Lattice Boltzmann simulation of the rising process of double bubbles in a microchannel with orifice plates

Based on the lattice Boltzmann two-phase large-density-ratio model, the rising process of double bubbles in a microchannel with orifice plates under the buoyancy force is simulated. The effects of the Eötvös number, relative size of bubbles, distance between bubbles, and distance between the top bubble and the orifice plate on the dynamics of bubble regrading the deformation and merge, as well as on the kinematics such as the rising velocity and the remaining bubble mass are systematically studied. It is found that as the Eövös number increases, the bubble deforms increasingly obvious when passing through the orifice. Moreover, the number and mass of bubbles entrained between the two bubbles also increase and the bubbles will contact, merge, and break several times during passing through the channel. The results also show that the time for bubbles to reach the top of the channel increases but the mass of bubbles passing through the orifice decreases as the Eötvös number increases.
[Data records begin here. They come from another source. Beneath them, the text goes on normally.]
First-principles data

Compound, Space group, System, Method, Result
Pb2Mg2S3Se, Pmm2, -, HSE06, lowest optical-branch frequency at the BZ center (negative for an imaginary mode) -55.03 cm-1
ordered In₀.₂₅Ga₀.₂₅Al₀.₅Sb, P-4m2, -, PBEsol+D3, lowest optical-branch frequency at the BZ center (negative for an imaginary mode) 40.40 cm-1
YLa₂Mg, P4mm, "biaxial ε_∥ = -1.6%, (001) plane", HSE06, lowest optical-branch frequency at the BZ center (negative for an imaginary mode) 65.57 cm-1
MgZn3Te4, Pm, -, r2SCAN, lowest optical-branch frequency at the BZ center (negative for an imaginary mode) 40.98 cm-1; mean clamped-ion dielectric constant 6.929; directionally averaged long-wavelength refractive index 2.632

Simulation summary

Task: estimate the r2SCAN result for the Al-terminated θ-CuAl2(110) / CsCl-type RhAl(110) junction (stack order bottom → top, 5:8 coincidence-lattice match, strained by at most 0.4%, twist angle 22° between consecutive crystals' close-packed rows) (remark: this method missed its lab check; an idealized interface).
Answer: Wad (RhAl on CuAl₂) 2.35 J/m²

Task: estimate the CCSD(T)//ωB97X-D3(BJ) result for the gas-phase silylation AlH(CH3)2 + SiH2Cl2 → Al(SiHCl2)(CH3)2 + H2 (remark: not checked against measurements).
Answer: enthalpy of activation at 298 K (singlet pathway, from separated reactants) 109.1 kJ/mol

Q: What does r2SCAN + T-matrix and Boltzmann transport give for Y on Zn's site in wurtzite ZnO (P63mc) (charge +1, no free-carrier scattering, 1e20 defects/cm³) (remark: this method missed its lab check on dopants that give free carriers; the defect's scattering is probably a little low; the longest shear waves are probably too slow)?
A: The average phonon-defect relaxation rate 1/τ at 0.5 THz, force-constant change only is 0.66 ns⁻¹ and the average phonon-defect relaxation rate 1/τ at 1 THz, force-constant change only is 9.9 ns⁻¹.

Task: estimate the r2SCAN result for H trapped at a vacancy of Ta in Ta₂AlC (#194) (H with 1 Al and 2 Ta neighbors) (remark: not checked against measurements).
Answer: binding energy Eb between the vacancy and the H interstitial (zero-point vibrations omitted, positive if binding is favourable) 0.43 eV and interstitial H–vacancy binding energy including zero-point energy (positive = attractive) 0.36 eV

Q: What does binary-encounter-Bethe (BEB) theory on Hartree-Fock orbitals with an ωB97M-V threshold give for gaseous SnCl(OH)3 (name: chlorotrihydroxotin) (remark: not checked against measurements)?
A: The σ_ion (total, electron impact, 12 eV) is 0.0255 Å², the σ_ion (total, electron impact, 15 eV) is 0.787 Å², the σ_ion (total, electron impact, 20 eV) is 3.04 Å², the σ_ion (total, electron impact, 30 eV) is 6.65 Å², the σ_ion (total, electron impact, 50 eV) is 9.93 Å² and the σ_ion (total, electron impact, 70 eV) is 10.9 Å².

Task: estimate the ωB97X-D3(BJ) result for gaseous CHFCl (name: chlorofluoromethyl radical).
Answer: carbon–hydrogen distance 1.085 angstrom, carbon–fluorine distance 1.332 angstrom, carbon–chlorine distance 1.701 angstrom, bond angle ∠(Cl–C–F) 115 degrees, bond angle ∠(Cl–C–H) 117 degrees and bond angle ∠(F–C–H) 114 degrees

Task: estimate the r2SCAN result for HfO₂ (#14) (baddeleyite phase, a < b < c, β = 100°, uniaxial compression along [100], all other stress components relaxed).
Answer: ΔV/V0 at a compressive strain of 12% -6.5 % and ΔV/V0 at a compressive strain of 14% -7.3 %

Q: What does r2SCAN give for H_i at the C54-TiSi₂(001)/TiN(111) CSL interface (Ti-terminated TiN) (1 solute per 1.38 nm², 7:19 surface-cell coincidence, twist 4.2°, TiN strain -3.1% and -3.6%, axes set so that a < b < c) (remark: not checked against measurements; an idealized interface, with no sites tried inside the TiN; may not be fully relaxed; the host has moments that may be an artifact; the interface was relaxed in a higher electronic state; the conductor would break within itself first)?
A: The E_seg^FS, interstitial solute from bulk TiSi₂ to the TiN fracture surface (negative = bound) is -1.85 eV.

crystal	system	method	remark	result
reaction CH₂CHCCH* + O* → CHCHCCH* + OH* on the Ru(101̄5) surface	-	rev-vdW-DF2	-	C–H distance in the transition state, breaking bond 1.45 Å; H–O distance in the transition state, forming bond 1.21 Å; imaginary frequency of the transition state (magnitude, rigid slab) 1351 cm⁻¹; net charge on the adsorbate at the saddle point (Bader partitioning) -1.52 e; E_ZPE(TS) − E_ZPE(IS) -0.14 eV
H loss from cyclo[CCHCH(O)CHCHCH]* to the surface, giving cyclo[CCCH(O)CHCHCH]* + H*, on Ir(211)	-	rev-vdW-DF2	-	C–H distance in the transition state, breaking bond 1.49 Å; imaginary frequency of the transition state (magnitude, rigid slab) 737 cm⁻¹; net charge on the adsorbate at the saddle point (Bader partitioning) -0.78 e; E_ZPE(TS) − E_ZPE(IS) -0.17 eV
reaction MoH2(EtCp)2* → MoH2(cyclo[C(CHCH3)CHCHCHCH])(EtCp)* + H* on Mo(110)	-	rev-vdW-DF2	it probably has a faster way to split	C–H distance in the transition state, breaking bond 1.46 Å; imaginary frequency of the transition state (magnitude, rigid slab) 906 cm⁻¹; net charge on the adsorbate at the saddle point (Bader partitioning) -1.58 e; E_ZPE(TS) − E_ZPE(IS) -0.14 eV
reaction Rh(C2H4)2(acac)* → Rh(CH3C(O)CHC(CH2)O)(C2H4)2* + H* on Rh(111) precovered with 23.5 B per nm²	1.57 nm² cell, acac: acetylacetonate	rev-vdW-DF2	the layer has a lower arrangement that the search missed; the search may have missed a lower arrangement of the layer	C–H distance in the transition state, breaking bond 1.71 Å; imaginary frequency of the transition state (magnitude, rigid slab) 946 cm⁻¹; net charge on the adsorbate at the saddle point (Bader partitioning) -0.29 e; E_ZPE(TS) − E_ZPE(IS) -0.15 eV
*CH₃OH → *CH₂OH + *H on the Al/Ir-terminated IrAl(110) facet	-	rev-vdW-DF2	-	C–H distance in the transition state, breaking bond 1.43 Å; imaginary frequency of the transition state (magnitude, rigid slab) 785 cm⁻¹; net charge on the adsorbate at the saddle point (Bader partitioning) -0.16 e; E_ZPE(TS) − E_ZPE(IS) -0.14 eV
reaction Ta((CH3)3CN)(N(CH3)2)3* → Ta(CH3C(CH2)(CH3)N)(N(CH3)2)3* + H* on Si-terminated TaSi2(10-12)	-	rev-vdW-DF2	-	C–H distance in the transition state, breaking bond 1.67 Å; imaginary frequency of the transition state (magnitude, rigid slab) 1064 cm⁻¹; net charge on the adsorbate at the saddle point (Bader partitioning) -1.95 e; E_ZPE(TS) − E_ZPE(IS) -0.21 eV
the reaction Ni(iPr-amd)* → Ni(CH3CH(CH3)NC(CH2)NCH(CH3)CH3)* + H* on Si-terminated NiSi2(111)	iPr-amd: N,N'-diisopropylacetamidinate	rev-vdW-DF2	the barrier may be too low, as DFT didn't follow the whole path	C–H distance in the transition state, breaking bond 1.85 Å; imaginary frequency of the transition state (magnitude, rigid slab) 379 cm⁻¹; net charge on the adsorbate at the saddle point (Bader partitioning) -1.37 e; E_ZPE(TS) − E_ZPE(IS) -0.22 eV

Calculated properties

NaH2F2(BF4) (C2, monoclinic) by r2SCAN+rVV10 -> mass density 2.10 g/cm³, energy above the convex hull of competing phases 43 meV per atom, E_coh 4.29 eV atom⁻¹
Bi2OS2 (P4/nmm, tetragonal) by rev-vdW-DF2 -> formation energy from the elements -0.75 eV atom⁻¹
Pt7Ag (Fm-3m) by DFT (r2SCAN) -> net spin moment 0.00 μB/atom
Ba2PdCd (Amm2, orthorhombic) by PBEsol with the coupling to phonons -> electronic specific heat coefficient γ 9.99 mJ/(mol K²)
CaLu2Po4 (P2/m) by r2SCAN+rVV10 -> mass density 8.27 g/cm³, energy above the convex hull of competing phases 15 meV per atom, E_coh 4.33 eV atom⁻¹
Li3VS4 (I-42m, tetragonal) by DFT (r2SCAN) -> maximum electromechanical coupling coefficient k_t² 1.8 %, highest longitudinal piezoelectric charge constant 10.3 pC/N, maximum longitudinal piezoelectric constant e33 0.26 C/m², maximum effective transverse piezoelectric coefficient e31,f 0.33 C/m², maximum longitudinal piezoelectric voltage coefficient 126.4 mV m/N, (e31,f²/ε)_max 1.4 GPa
Ta2O5 (C2/m) by DFT (r2SCAN) -> mass density 7.59 g/cm³, energy above the convex hull of competing phases 14 meV per atom, E_coh 7.38 eV atom⁻¹; vs lab value: Ta2O5 (rhombic): cohesive energy = 7.1745 eV per atom (0 K); Ta2O5 (β, orthorhombic): density = 8.18 g/cm³
Ti2O3(C2O4) (P2/m) by r2SCAN+rVV10 -> net spin moment 0.00 μB/atom
InSiP2N5 (P2_12_12_1, orthorhombic) by hybrid DFT (HSE06) -> calculated minimum direct band gap 3.06 eV
Y2BiO2 (I4/mmm) by r2SCAN+rVV10, from the optical spectrum -> Drude plasma frequency 4.85 eV
CaPt3P (P4/nmm) by r2SCAN+rVV10 -> solar absorptance of a flat surface 44 %, −Re(ε)/Im(ε) at a wavelength of 633 nm 0.01, optical reflectivity at a wavelength of 633 nm 58 %
CsTaS3 (Cmc21) by hybrid DFT (HSE06) -> calculated band-gap energy 1.26 eV
AuSbSe (Pca2_1, orthorhombic) by r2SCAN+D4 -> net spin moment 0.00 μB/atom
MgNiN (P-6m2, hexagonal) by r2SCAN+rVV10 -> formation energy from the elements -0.40 eV atom⁻¹
BaPbTi2O6 (I4mm) by DFT (r2SCAN) -> formation energy from the elements -2.97 eV atom⁻¹
BaSi(BO3)2 (R-3, rhombohedral) by hybrid DFT (HSE06) (remark: without LO-TO splitting) -> highest phonon wavenumber at q = 0 (without LO–TO splitting) 1280 cm-1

DFT results

[r²SCAN] fluorite-type Al2Cu, -1% biaxial strain in the (001) plane: volume = 15.5 Å³ per atom [measured: unstrained Al2Cu (I4/mcm): volume = 14.96 Å³/atom (diffraction)]
[rev-vdW-DF2] Pb4S2SeTe [Pm]: heat of formation = -0.53 eV/atom
[LDA] O6 Pb1 Sr2 Ti1 [P4/mmm]: heat of formation = -2.86 eV/atom
[GGA-PBEsol] B1 Ga1 P1 Sb1 [P3m1]: orientationally averaged effective hole mass (harmonic average) = 0.241 m_e
[LDA] CsCl-type CoSi [Pm-3m]: magnetic moment = 0.14 μB per atom
[rVV10] orthorhombic PdS2 [Pbca]: density of states N(E) averaged over approximately E_F ± 0.4 eV = 0.167 states/eV per atom
[PET-OMat-S (machine-learned potential)] Hg1 Pb1 S2 [P-4m2]: heat of formation = -0.22 eV/atom
[GGA-PBEsol] rhombohedral Al4C3 [R-3m], +1.5% biaxial strain in the (0001) plane: orientationally averaged effective hole mass (harmonic average) = 0.687 m_e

PET-OMAD-S (machine-learned potential) run on Ba2Ag2HfSe4S [Cm] finished: shear modulus (Hill average) = 23.76 GPa, Young's modulus (Hill average) = 62.62 GPa, Poisson's ratio (Hill average) = 0.318, longitudinal speed of sound in a polycrystal = 3.642 km/s, transverse speed of sound in a polycrystal = 1.882 km/s, elastic Debye temperature = 214.1 K
PET-OMat-S (machine-learned potential) run on Nb3VSi2Sn2 [P-6m2] finished: shear modulus (Hill average) = 69.81 GPa, Young's modulus (Hill average) = 177.3 GPa, elastic constant C11 = 187.7 GPa, elastic constant C12 = 87.65 GPa, elastic constant C13 = 104.3 GPa, elastic constant C33 = 188.9 GPa
EAM (force field) run on Co2NiCu [P4mm] finished: shear modulus (Hill average) = 67.72 GPa, Young's modulus (Hill average) = 178.0 GPa, elastic constant C11 = 278.6 GPa, elastic constant C12 = 68.09 GPa, elastic constant C13 = 134.5 GPa, elastic constant C33 = 205.1 GPa
MACE-MPA-0 (machine-learned potential) run on AgCu7 [Fm-3m] finished: shear modulus (Hill average) = 44.99 GPa, Young's modulus (Hill average) = 120.5 GPa, elastic constant C11 = 154.2 GPa, elastic constant C12 = 109.7 GPa, elastic constant C44 = 71.91 GPa, Poisson's ratio (Hill average) = 0.339
PET-MAD-S 1.6 (machine-learned potential) run on cadmium metastannate [R-3], lattice parameters set to MgSnO3 values finished: shear modulus (Hill average) = 53.44 GPa, Young's modulus (Hill average) = 149.7 GPa, elastic constant C11 = 417.6 GPa, elastic constant C12 = 292.7 GPa, elastic constant C13 = 204.3 GPa, elastic constant C33 = 230.1 GPa
PET-OMat-S (machine-learned potential) run on BaPt2P [I41/amd] finished: shear modulus (Hill average) = 11.84 GPa, Young's modulus (Hill average) = 33.87 GPa, elastic constant C11 = 125.4 GPa, elastic constant C12 = 39.80 GPa, elastic constant C13 = 57.32 GPa, elastic constant C33 = 191.3 GPa
MACE-MPA-0+D3(BJ) (machine-learned potential) run on Cd4SSe2Te [P-4m2] finished: shear modulus (Hill average) = 12.29 GPa, Young's modulus (Hill average) = 33.87 GPa, elastic constant C11 = 67.28 GPa, elastic constant C12 = 29.63 GPa, elastic constant C13 = 42.08 GPa, elastic constant C33 = 53.32 GPa
SevenNet-0 (machine-learned potential) run on Ti2Cr6C4AsP3 [Cm] finished: shear modulus (Hill average) = 56.26 GPa, Young's modulus (Hill average) = 152.8 GPa, Poisson's ratio (Hill average) = 0.358, longitudinal speed of sound in a polycrystal = 6.663 km/s, transverse speed of sound in a polycrystal = 3.137 km/s, elastic Debye temperature = 468.1 K
EAM (force field) run on Co4PdPt3 [P-6m2] finished: shear modulus (Hill average) = 57.94 GPa, Young's modulus (Hill average) = 160.3 GPa, elastic constant C11 = 328.7 GPa, elastic constant C12 = 216.2 GPa, elastic constant C13 = 174.3 GPa, elastic constant C33 = 288.4 GPa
DFT results

## a-Si<sub>3</sub>N<sub>4</sub> with an areal density of 4.3 per nm² for NH<sub>2</sub> and 4.3 per nm² for NH, reaction N-H* + SiH4 → N-SiH3* + H2, 1.16 nm² of surface per supercell
r²SCAN+rVV10 results
remark: its edge-sharing tetrahedra may be unusually reactive; one patch of a glass that a learned potential made; the slab has a lower form
length of the Si-N bond created by the reaction, measured in the product: 1.72 Å
length of the H-N bond created by the reaction, measured in the product: 1.01 Å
Calculations on the strontium scandium oxide SrSc2O4 [Cmcm] with DD-r²SCANH with spin-orbit coupling yield an excess of the least direct gap over the band gap by DD-r2SCANH of 0.11 eV.
With DD-r²SCANH with spin-orbit coupling, we obtain for the bismuth scandium oxide BiScO4 [Cmmm] an excess of the least direct gap over the band gap by DD-r2SCANH of 0.00 eV.
With DD-r²SCANH with spin-orbit coupling, we obtain for keutschite (AgCu2AsS4) an excess of the least direct gap over the band gap by DD-r2SCANH of 0.00 eV.
Calculations on the mercury molybdenum oxide Hg2Mo2O7 [P-1] with DD-r²SCANH with spin-orbit coupling yield an excess of the least direct gap over the band gap by DD-r2SCANH of 0.00 eV.
Calculations on SiSeS [P21/c] with DD-r²SCANH with spin-orbit coupling yield an excess of the least direct gap over the band gap by DD-r2SCANH of 0.08 eV.
Calculations on hexagonal perovskite Ba5Ta4O15 with DD-r²SCANH with spin-orbit coupling yield an excess of the least direct gap over the band gap by DD-r2SCANH of 0.01 eV.
With DD-r²SCANH with spin-orbit coupling, we obtain for ZnIn3AsSe4 [P1] an excess of the least direct gap over the band gap by DD-r2SCANH of 0.00 eV.
With DD-r²SCANH with spin-orbit coupling, we obtain for the bismuth vanadium oxide BiVO4 [Pbcn] an excess of the least direct gap over the band gap by DD-r2SCANH of 0.00 eV.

Calculations on rock-salt calcium selenide (ε_biax = +2% in the (001) plane) with PBE yield a computed energy band gap of 2.16 eV. Measurements on unstrained CaSe (NaCl type, Fm-3m) find a band gap of 3.85 eV (single crystal, 2 K, indirect, X conduction band to Γ valence band).

With HSE06, we obtain for KSnSb (P63mc) a computed energy band gap of 0.72 eV. In the lab, it shows an optical gap of 0.54 eV (from a Tauc plot for an indirect gap, at an unstated temperature, by diffuse reflectance).

With WC, we obtain for NaCl-type barium sulphide (pressurized to 2 GPa) a computed energy band gap of 1.97 eV. In the lab, BaS (NaCl type, Fm-3m) at ambient pressure shows a band gap of 3.81 eV (single crystal, 2 K, indirect, X conduction band to Γ valence band).

With WC, we obtain for anti-NiAs-type niobium mononitride (ε_biax = +1% in the (0001) plane) a computed energy band gap of 0.00 eV. When unstrained NbN (Fm-3m) is measured, the band gap is 0 eV (a metal, no gap).

With PBE, we obtain for alpha-germanium monotelluride (ε_biax = +1.5% in the (0001) plane) a computed energy band gap of 0.59 eV. When unstrained GeTe (R3m) is measured, the optical gap is 0.5 eV.

Calculations on lithium niobite (P63/mmc) ((0001) plane strained biaxially by +1.5%, remaining dimensions unchanged) with LDA yield a computed energy band gap of 1.59 eV.

Calculations on PtRh (I41/amd) with r²SCAN yield a computed energy band gap of 0.00 eV.

With GLLB-SC, we obtain for antifluorite potassium selenide a computed energy band gap of 5.56 eV.

With PBEsol, we obtain for sodium hydrogen difluoride (R-3m) (pressurized to 4 GPa) a computed energy band gap of 7.22 eV.

With GW (G0W0@PBE), we obtain for CuAu-ordered GaAlAs2 (P-4m2) a computed energy band gap of 1.78 eV.

Calculations on Al3GaAs4 (P-43m) with HSE06 yield a computed energy band gap of 1.92 eV. Experiment gives Ga0.25Al0.75As (alloy, F-43m) a band gap of 2.0 eV (300 K, indirect, Schottky barrier photoresponse).

With PBE, we obtain for rock-salt scandium antimonide (Fm-3m) (ε_biax = +1% in the (110) plane) a computed energy band gap of 0.00 eV.

Calculations on half-Heusler LiAlSi (ε_biax = +1% in the (110) plane) with HSE06 yield a computed energy band gap of 0.46 eV.

Calculations on GaAlSb2 (C222) with LDA yield a computed energy band gap of 0.00 eV.

Calculations on cubic zinc telluride (under uniaxial strain of +3% in the [111] direction, other dimensions fixed) with HSE06 yield a computed energy band gap of 2.05 eV. Experimentally, unstrained ZnTe (cubic, F-43m) has a band gap of 2.26 eV (300 K).

With PBE, we obtain for w-boron nitride a computed energy band gap of 5.19 eV. When BN (h-BN, P63/mmc) is measured, the band gap is 5.97 eV (approximate).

First-principles data

We ran r2SCAN on an O atom (bonded to 4 In; 3.38 Å from the defect) at interstitial H (charge +1; as a hydroxyl; nearest metals In at 2.5 Å, In at 2.6 Å, In at 2.7 Å, In at 2.9 Å and In at 3.1 Å) in amorphous In-Ga-Zn oxide (In:Ga:Zn = 10:1:1) (remark: such values missed their lab check; a learned potential made the glass; includes a lasting rearrangement of the glass) and found that its C_Q (e²qQ/h) of ¹⁷O is 0.95 MHz and its quadrupole asymmetry parameter η is 0.61.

Calculated properties

ordered Sn₀.₃Ge₀.₄Si₀.₃ (No. 44) | HSE | calculated maximum gap around the Fermi energy: 0.663 eV | calculated HOMO-LUMO energy gap ΔEHL: 0.663 eV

Formula & Case & Method & Remark & ⁶⁷Zn C_Q [MHz] & Quadrupole asymmetry parameter η \\
\hline
amorphous InGaZnO4 of low density (5.53 g/cm³) & Zn atom (bonded to 3 O; to 4 O without the defect; 3.14 Å from the defect) at an O vacancy (charge +2; the missing O was bonded to 2 In and 1 Ga; nearest metals In at 2.4 Å, In at 2.5 Å, Ga at 2.9 Å, Ga at 3.0 Å and Zn at 3.1 Å) & r2SCAN meta-GGA & such values missed their lab check; a learned potential made the glass & 51.8 & 0.66 \\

DFT results

In the lab, PbTe (Fm-3m) shows a bulk modulus of 39.8 GPa. Calculations on rock-salt PbTe [Fm-3m] with LDA yield a bulk modulus B0 of 49 GPa.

{"compound": "wurtzite gallium nitride", "space_group": "P63mc, hexagonal", "system": "nitrogen antisite on the gallium site, charge +3, spin 1/2, about Cs symmetry, nucleus: Ga with 4 N at 1.93 to 1.97 Å, 4.96 Å from the atom with the most spin", "method": "hybrid DFT (HSE06)", "remark": "rough, as it's sensitive to the k-mesh; the isotropic part lacks core polarization", "⁶⁹Ga principal hyperfine coupling constant (smallest in magnitude) [MHz]": -3.20, "gallium-69 hyperfine parameter along the principal axis of second-strongest coupling [MHz]": -4.31, "⁶⁹Ga A-tensor eigenvalue of largest magnitude [MHz]": -4.33}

Crystal  Symmetry  Theory  Compression modulus [GPa]
RhCo₅Sc₆  Cmmm, no. 65  r2SCAN  107
Ba2ZnIn3Sn4  P-4m2  r2SCAN  43
Ga₄Mg₅Ge  P4/mmm, no. 123  r2SCAN  55
NH₄Al(CO₃)(OH)₂  Pnma, no. 62  r2SCAN+rVV10  50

Calculated properties

Crystal, Symmetry, Case, experiment, Theory, Remark, Result
cubic SnO₂, #227, -, SnO2 (P42/mnm): volume 11.91 Å³/atom (diffraction), WC, -, average volume per atom 29.1 Å³ per atom
wurtzite CuCl, -, -, CuCl (F-43m): band gap 3.31 eV, HSE06 hybrid DFT, -, computed smallest valence-to-conduction band gap at the same k-point 1.645 eV
trigonal SrAl₂Si₂, #164, at 3 gigapascals, -, MACE-MPA-0 (machine-learned potential), -, average volume per atom 21.6 Å³ per atom
CsCl-type PdMg, #221, -, -, r2SCAN meta-GGA, -, density of states within about 0.2 eV of the Fermi energy 0.414 states/eV per atom; average vF 6.728 10⁵ m/s
monoclinic Ga₃AlP₄, #8, under biaxial strain of +1% in the (010) plane, -, DFT (PBEsol), -, computed smallest valence-to-conduction band gap at the same k-point 1.634 eV
rhombohedral NiPt, #166, under biaxial strain of +1% in the (0001) plane, -, SevenNet-0 (machine-learned potential), -, average volume per atom 13.6 Å³ per atom
trigonal In₂SSe₂, #164, -, -, PBE+D3(BJ), -, Hill-averaged shear modulus GH 15.10 GPa; Hill-averaged Young's modulus 39.38 GPa; single-crystal elastic constant C11 89.14 GPa; single-crystal elastic constant C12 34.28 GPa; single-crystal elastic constant C13 15.12 GPa; single-crystal elastic constant C33 34.94 GPa
scheelite-type ZrGeO₄, -, -, -, HSE06 hybrid DFT, -, computed smallest valence-to-conduction band gap at the same k-point 5.922 eV
cubic Pb₂HfSnO₆, #225, at 4.5 gigapascals, -, optB88-vdW, doubtful, hole effective mass (harmonic mean over directions) 0.798 m_e
tetragonal NaTmO₂, #141, under biaxial strain of -3% in the (001) plane, -, MACE-MPA-0 (machine-learned potential), -, E_strain 18.23 meV per atom; half-trace of the in-plane stress tensor (compression negative) -7.445 GPa
TaNb3P4, Cc, Cc order with 50% unlike pairs, -, PET-OMat-S (machine-learned potential), -, Hill-averaged shear modulus GH 110.1 GPa; Hill-averaged Young's modulus 276.5 GPa; highest Gamma-point phonon wavenumber of the calculated cell 414.0 1/cm; energy relative to the ordered C2 structure 0.095 meV per atom; Poisson's ratio (Voigt–Reuss–Hill average) 0.256; aggregate compressional wave velocity VP 6.680 km s⁻¹
fcc Al, -, -, -, DFT-LDA, -, density of states within about 0.2 eV of the Fermi energy 0.385 states/eV per atom; average vF 15.06 10⁵ m/s
monoclinic Sc₄InAlN₆, #12, "+2% strain along [001], no Poisson relaxation", -, r2SCAN meta-GGA, without LO-TO splitting, highest-frequency Γ mode without LO–TO splitting 677 1/cm
rhombohedral HfTaSi₂, #166, "+2% strain along [112̄0], no Poisson relaxation", -, DFT (PBEsol), -, mean NN distance 2.579 Å; minimum distance from Hf to its nearest neighbors 2.636 Å; distance from hafnium to the furthest atom in its first coordination sphere 2.663 Å
tetragonal NaMn₄F₁₃, #82, -, -, r2SCAN meta-GGA, -, net magnetic moment μ 0.89 μ_B/atom
trigonal InGa₃Se₃S, #156, -, -, r²SCAN+rVV10, -, electron effective mass 0.15 m_e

Within r2SCAN, Sc₂ZnGa₂ (C2/m) is found to have a ρλ along the worst axis of 26.1 ×10⁻¹⁶ Ω m² and a charge-current spin polarization P_j of 14 %.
Computed values

At the TASK level, a C dangling bond (backed by three Si) with added OH near the interface of SiO2 on the polar faces of 4H-SiC (0.9 Å into the 4H-SiC from interface 2, the C face, (000-1), of 4H-SiC against SiO2) (remark: one site in one model; one charge is only metastable; a lower structure may be missing; the same calculation in HSE06 missed its lab check) shows a thermodynamic charge-state transition energy (+1/0) measured from the valence band top of 4H-SiC of -0.15 eV.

Calculated properties

Task: estimate the DFT-LDA result for HfZr₂SnSe₈ (I4̄, no. 82).
Answer: mean electron effective mass 0.54 electron masses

Simulation summary

- tetragonal NiPtCo₅Fe₇ (space group #99), under 10 GPa: EAM (force field) cell volume per atom 10.9 Å3/atom
- trigonal K₂RbCs₃As₂ (space group #156), using the Cs₃RbK₂Sb₂ cell parameters: WC DOS within ~0.2 eV of EF 0.871 states/eV per atom
- hexagonal Ge₂Sb₂Te₅ (space group #164), strained +1.5% in shear between [1-100] and [0001]: rev-vdW-DF2 calculated band gap 0.00 eV; vs expt.: unstrained Ge2Sb2Te5 (hexagonal, P-3m1): optical gap 0.5 eV
- tetragonal Pt₂ZrY (space group #123): DFT (PBEsol) E_f -1.04 eV/atom
- monoclinic WZrS₄ (space group #10): vdW-DF-cx E_f -1.31 eV/atom
- Mg4SSe2Te (space group C222), C222 order: DFT (PBEsol) cell volume per atom 26.8 Å3/atom
- Ba4CaO5 (space group I4/m): BLYP (remark: doubtful: it includes the strain energy of another functional's geometry) E_f -2.73 eV/atom
- tetragonal CdBaO₂ (space group #123): OFR2 E_f -1.72 eV/atom
- rhombohedral TaLi₇O₆ (space group #146): hybrid DFT (HSE06) calculated band gap 6.14 eV
- rhombohedral RuTiO₃ (space group #161): PET-OMat-S (machine-learned potential) elastic stiffness constant C11 170.7 GPa, elastic stiffness constant C12 260.1 GPa, elastic stiffness constant C13 218.8 GPa, elastic stiffness constant C33 309.8 GPa, elastic stiffness constant C44 112.9 GPa
- trigonal V₂Ta₂NiCo₆ (space group #156), (0001)-plane biaxial strain: -3%: r2SCAN+rVV10 cell volume per atom 11.7 Å3/atom
- La2PdNiPb2 (space group P-6m2): DFT (PBEsol) E_f -0.54 eV/atom
- rhombohedral Sn₂Co₃Nb₂ (space group #160): PET-OMat-S (machine-learned potential) cell volume per atom 16.1 Å3/atom
- tetragonal CuNpSbO (space group #129), strained +5.4% in shear between [110] and [001]: WC net magnetic moment μ 0.82 μB per atom
- tetragonal AlTa₂V₃ (space group #123), using the V₃W₂Al cell parameters: TM DOS within ~0.2 eV of EF 0.946 states/eV per atom
- Rb2AgNiF6 (space group Fm-3m): AM05 DOS within ~0.2 eV of EF 0.155 states/eV per atom, spin polarization P close to the Fermi level 97.37 %, largest on-site spin moment 0.980 μB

On the other hand, when the size of the upper bubble is larger than that of the lower bubble, there will be less entrained bubbles. As a result, the bubbles are slower to pass the channel but the mass of bubbles that can pass through the orifice plate increases. In addition, it is found that the entrainment of bubbles is not obvious if the distance between upper and lower bubbles is too large or too small, and the mass of bubbles passing through the orifice plate increases with the decrease of the distance between two bubbles and the distance between the upper bubble and the orifice plate.